We’ll look in depth at the top three systems from the region in this article and have added another dimension to the analysis by looking at the overall and parameter specific performance in the World Bank’s Doing Business report of these countries.
We’ve already seen some challenges on the tax and accounting front that the country imposes on entities operating within their framework in the second article of this series. These mostly relate to the multi-level and multi-rate tax system making it difficult for even well-intentioned companies to ensure full compliance.
Brazil is not an easy place to do business either. The country ranks a low 123 among 190 nations evaluated for the Doing Business survey. And supporting the TMF Group’s assessment on a complex tax structure is the country’s rank of the ‘paying taxes’ parameter in the Doing Business survey, where it ranks 181 – placing it among the bottom 10.
As far as future developments in its tax system are concerned, the Complexity Index report observes that it could become even more complex in the short-term referring to the move to a more controlled automatic tax reporting system. But it remains positive about the longer-term implications of some initiatives like eSocial.
A major reason which makes Colombia’s tax system difficult is the wording of its tax rules, which allows for different interpretations, according to the 2017 Financial Complexity Index report.

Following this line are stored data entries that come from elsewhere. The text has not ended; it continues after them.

First-principles data

reaction of surface-bound C6H6 with one oxygen adatom to yield an adsorbed CCHCHCHCHCH ring and adsorbed OH on the (10-15) face of ruthenium by r²SCAN+rVV10//rev-vdW-DF2 (remark: the same calculation in rev-vdW-DF2 missed its lab check) → ETS − EIS, with the reactants adsorbed separately as the initial state 1.46 eV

Simulation summary

| Compound | Case | Theory | Remark | Result |
|---|---|---|---|---|
| amorphous InGaZnO4 of low density (5.53 g/cm³) | Zn atom (bonded to 4 O; 3.54 Å from the defect) at interstitial H (charge -1; as H on metal; nearest metals Zn at 1.7 Å, In at 1.9 Å, Zn at 3.0 Å, Ga at 3.3 Å and Ga at 3.5 Å) | r2SCAN | not checked against measurements; a learned potential made the glass; usually not the lowest form at this charge; without the cell's charged background, about 0.2 eV higher per unit of positive charge; with the core hole its sign may differ | initial-state Zn 1s core-level shift (CLS) from the mean Zn binding energy in the defect-free film 0.17 eV; Zn 1s BE shift (initial state only, same atom, defective minus pristine) -0.22 eV |
| amorphous SiO2 with 4.1×10¹⁴ OH/cm² | reaction OH* + MeSH → SMe* + H2O (MeSH = methanethiol), 1.45 nm² supercell, gas pressure 10 Pa | transition-state theory on r2SCAN+rVV10 | this method missed its lab check on sticking probabilities; one patch of a glass that a learned potential made; the reference surface relaxed to a lower form; the slab has a lower form | log10 of the reverse rate constant in s⁻¹ at 250 °C 4.7; log10 of the reactive sticking coefficient at 250 °C -15.4 |
| the reaction C2H4* + O* → CH2CH* + OH* on Ru(0001) | - | r2SCAN+rVV10//rev-vdW-DF2 | not checked against measurements | reaction energy with each species adsorbed separately 0.46 eV |
| a free-standing (001) film of 6 cation layers cut from monoclinic (P21/c) HfO2 | with 3 H2O taken up on each face per 26 Å² cell | r2SCAN+rVV10 | not checked against measurements | distance between cation planes 1 and 2, counting inward from the surface (average of top and bottom faces) 2.612 Å; distance between cation planes 2 and 3, counting inward from the surface (average of top and bottom faces) 2.592 Å; distance between cation planes 3 and 4, counting inward from the surface (average of top and bottom faces) 2.595 Å |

The report also noted that though Colombia transitioned to IFRS in 2016, some differences between accounting and tax books remain.
Further, requirement of adherence to strict rules like keeping commercial documents for 20 years and tax ones for five years add to the complexity of the system.
Among the three countries from the Americas in the top 10 most complex global tax and accounting systems, Colombia is the best place to do business, ranking 53 among 190 nations. In fact, the country is the second best in the world on the ‘getting credit’ parameter. However, ‘enforcing contracts’ and ‘paying taxes’ remain challenging areas for the country and both are detrimental to conducting business.
The Complexity Index report outlines that the country is continuing to undertake tax reforms. Starting this year, the number of declarations required to be submitted have been reduced. Further improvements will make the country stand out, especially in Latin America.
Double-taxation issues plague Argentina due to tax collection being spread across multiple jurisdictions of the national, provincial, and municipal governments.
The Complexity Index report highlighted that even though several firms have moved to the IFRS regime, companies which are regulated by entities other than the National Value Commission (CNV), like financial institutions and insurance companies, are not permitted to apply the standards.
Meanwhile, according to the Doing Business report, ‘paying taxes’ is the parameter that the country has fared quite poorly in, ranking 178th among 190 countries.
The Complexity Index report anticipates reforms to the tax system, specifically regarding possible reductions in taxes on salaries and banking.